As everyone knows, Apple has a new streaming music service coming out called Apple Music that is designed to be a Spotify/Tidal/Rdio/Pandora killer. In order to entice consumers, everyone who signs up will get the first 3 months free of charge. But since Apple will receive no compensation during this time, neither will any of the artists whose music you stream.
"That dog won't hunt," said Swift, probably. So she wrote an open letter to Apple stating her disappointment with them and proclaiming that she would withhold her latest album 1989 from the service until they reversed course.
"Three months is a long time to go unpaid, and it is unfair to ask anyone to work for nothing," she said, channeling all the artists. "This is about the new artist or band that has just released their first single and will not be paid for its success. This is about the young songwriter who just got his or her first cut and thought that the royalties from that would get them out of debt. This is about the producer who works tirelessly to innovate and create, just like the innovators and creators at Apple are pioneering in their field…but will not get paid for a quarter of a year’s worth of plays on his or her songs."
She closed by zinging Apple. "We don't ask you for free iPhones. Please don't ask us to provide you with our music for no compensation." Oooh, sick burn! In less than a day, Apple responded, saying she was right and that they would pay all artists during the trial phase.
It's awesome that Swift stood up for the little guy (I believe her when she says she's not doing this to enrich herself). It's also awesome that Apple changed its tune (heheh) so quickly. Ever since streaming overtook digital downloads and physical CDs as the consumption model du-jour, artists are making less through sales and more through touring to make up that lost income. Someone like Swift may not feel the pinch, but you can bet the no-name up-and-comers are.
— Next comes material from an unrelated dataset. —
Calculated properties

MnBr2 (manganese(II) bromide) (space group P-3m1, no. 164); B3LYP (remark: it relaxed far from the starting structure); a-axis length 3.964 Å; lattice parameter c 10.912 Å [measured: a = 3.869 Å (CdI2 type)]
C14 HfAl2; DFT (LDA); a-axis length 5.166 Å; lattice parameter c 8.546 Å [measured: a = 5.244 Å (MgZn2 type (C14))]
antifluorite magnesium germanide (space group Fm-3m, no. 225); r²SCAN+rVV10; a-axis length 6.352 Å [measured: a = 6.39 Å]
La3LuSe6 (space group Pnnm, no. 58); DFT-HSE06; a-axis length 14.728 Å; b-axis lattice constant 17.733 Å; lattice parameter c 4.178 Å [measured: a = 14.62, b = 17.574, c = 4.154 Å (single crystal, 193 K, single-crystal X-ray diffraction, on the paper's own axes)]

In fact, no matter how much we might want Apple to do the right thing (and they do the right thing more often than not), only someone with Swift's clout could make this happen. Getting a behemoth like Apple to change its policy so quickly and publicly, especially when it means it's going to shoulder the financial burden alone, takes a lot of muscle. No one should expect any company - even Apple - to act altruistically when millions are on the line. That's not our world. A company's sole raison d-etre is to make money, not make the world a nicer place. You'd kind of think that Tim Cook would have caught this, but when you have shareholders to appease, I guess you have to let the market make these decisions for you.
So the fact that Swift recognized the power she wielded and stood up to wield it speaks volumes for her character. It also goes to show how well she's leveraged her public image. Only someone with as many fans as her (accrued through many dedicated years of being good to them) could have pulled this off. For all you aspiring politicians, that's how you use a bully pulpit. That's how you amass real power.
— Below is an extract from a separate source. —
Simulation summary

| Formula | Space group | lab value | Theory | Computed band gap [eV] |
|---|---|---|---|---|
| L12 Ni3Ge | - | - | r2SCAN | 0.00 |
| KBiTi2O6 | Pmm2 | K0.5Bi0.5TiO3 (alloy, P4mm): optical gap 3.01 eV (ceramic, direct, (αhν)^2 plot, UV-visible Tauc plot) | r2SCAN+U | 3.32 |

So in short, I'm glad it worked out this way, and I'm glad the smaller artists won't have to suffer even more. Every so often the mob gets it right and elevates someone worthy to be their champion. These days it's Taylor Swift, and I'm glad she's on our side.
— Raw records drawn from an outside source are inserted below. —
| compound | case | functional | remark | result |
|---|---|---|---|---|
| the gas-phase dissociative electron attachment e⁻ + Rh(OAc)3 → Rh(OAc)2⁻ + OAc | - | B2GP-PLYP-D3(BJ)//ωB97X-D3(BJ) | not checked against measurements | thermochemical reaction threshold ΔE(0 K) 1.29 eV |
| O vacancy in the vicinity of the a-Al2O3/a-ZrO2 interface | layer: amorphous Al2O3, distance from interface 2: 1.1 Å, bonded atoms: 2 Al + 1 Zr | HSE06 | one site in one model; a metastable level; a lower structure may be missing; this method missed its lab check; includes rebonding | vertical transition level relative to the a-ZrO2 valence band maximum, q = +1 → +2 1.92 eV; E_relax after vertical transition (+1 → +2) 2.28 eV; ΔQ between the relaxed geometries of charge states +2 and +1 6.2 amu^½ Å |
| WF2Cl⁺ formation from gas-phase WF3Cl (e⁻ + WF3Cl → WF2Cl⁺ + F + 2e⁻) | - | CCSD(T)//ωB97X-D3(BJ) | not checked against measurements; a ground state's spin is unsure | thermochemical reaction threshold ΔE(0 K) 13.56 eV |
| zinc(II) oxide (ZnO) | substitutional C impurity at the O site (C_{O}), +1 charge state, S = 3/2, near-C3v symmetry | PBEsol on HSE06 geometries | this charge is never the stable one | summed spin population Σρ(C) 1.71 electrons; summed spin population Σρ(O) 0.73 electrons; summed spin population Σρ(Zn) 0.56 electrons |
| non-crystalline Si3N4 with 4.3 surface NH2 and 4.3 surface NH per square nanometer | reaction Mo(CO)6 → MoC6O6(NH2)* (in which the surface's Si-N bond parts, with what it took from the surface in brackets) at a full inhibitor layer of butylamine (bound by BuNH2 → C4H11N*; 1.7 per nm²), less one molecule per cell,, 10 Pa gas pressure, 1.16 nm² cell | transition-state theory on HSE06-D3(BJ)//r2SCAN+rVV10 | not checked against measurements; its edge-sharing tetrahedra may be unusually reactive; one patch of a glass that a learned potential made; the slab has a lower form; with estimated vibrations | log₁₀ of the net reaction rate per surface site (s⁻¹) at 150 °C, side reactions ignored -9.2; log₁₀ of the net reaction rate per surface site (s⁻¹) at 250 °C, side reactions ignored -7.8; log₁₀ of the net reaction rate per surface site (s⁻¹) at 350 °C, side reactions ignored -7.0 |
| a-HfO2 (6.7 OH/nm²) | reaction O-H* + HfCp(OMe)3 → O-Hf(C5H5)(OMe)2* + MeOH (HfCp(OMe)3 = (cyclopentadienyl)trimethoxohafnium), supercell area of 1.19 nm² | rev-vdW-DF2//r2SCAN+rVV10 | r2SCAN+rVV10 missed its lab check on barriers; one patch of a glass that a learned potential made | activation barrier from the adsorbed state 0.78 eV; apparent activation energy relative to the separated reactants -1.50 eV |
| 4H-SiC(0001) surface with each topmost Si atom terminated by one H | band of the bend of SiH bonded to three C (8 modes per cell) at the reacting site before the step Si-H* + SiMe3(NMe2) → Si-SiMe3* + HNMe2, simulation cell of 1.0 nm² | r2SCAN+rVV10 | not checked against measurements | absolute IR intensity A per cell (E-field perpendicular to the surface) 0.0 km/mol |
| bare Ru(0001) | tetrakis(ethylmethylamido)hafnium adsorbed on a full inhibitor layer of aniline (bound by aniline → C6H6N* + ½ H2; 1.9 per nm²), less one molecule per cell,, 1.57 nm² cell | transition-state theory on rev-vdW-DF2//r2SCAN+rVV10 | not checked against measurements; with estimated vibrations | Arrhenius desorption activation energy of the intact molecule at 250 °C 2.45 eV; log10(k_des/s⁻¹) for molecular desorption at 150 °C -5.4; log10(k_des/s⁻¹) for molecular desorption at 250 °C 0.2; log10(k_des/s⁻¹) for molecular desorption at 350 °C 4.0 |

UPDATE: After reading around a bit more, it appears that two important updates are necessary to complete the picture. First, according to re/code, Apple would have paid artists and labels a slightly higher percentage AFTER the three months ended in order to accommodate the lengthy trial period. While that's nice, it's unclear if that increase would filter down to the artists or stop at the labels. And even if the artists did see a larger cut after three months, well it doesn't do me any good to know I'll get paid in three months when I have rent to pay now.
Second, there's some chatter that Swift's letter wasn't the only sticking point; record labels in the UK also balked at the terms and publicly decried Apple's gambit. Some people think this might be the real reason Apple reversed course... that Swift's letter was just a smokescreen, or even a publicity stunt made with Apple's consent. Let me be perfectly blunt: that is horseshit of the highest order and anyone who peddles that garbage is either deliberately obfuscating or a total moron. Apple is a huge company. It is not scared of record labels. It is not scared of telecoms. It is not scared of tough negotiations. Do you know what Apple (and indeed all giant companies) is scared of? Taylor Swift. Do you know why? Because she has legions of fans who buy iPhones and who will turn their back on them if she commands them to. Real power is being able to singlehandedly affect your bottom line. The fact that Apple changed course ON THE VERY DAY Swift published her open letter on her blog is all the evidence you need to know that her public denouncement was the only factor they considered before changing course.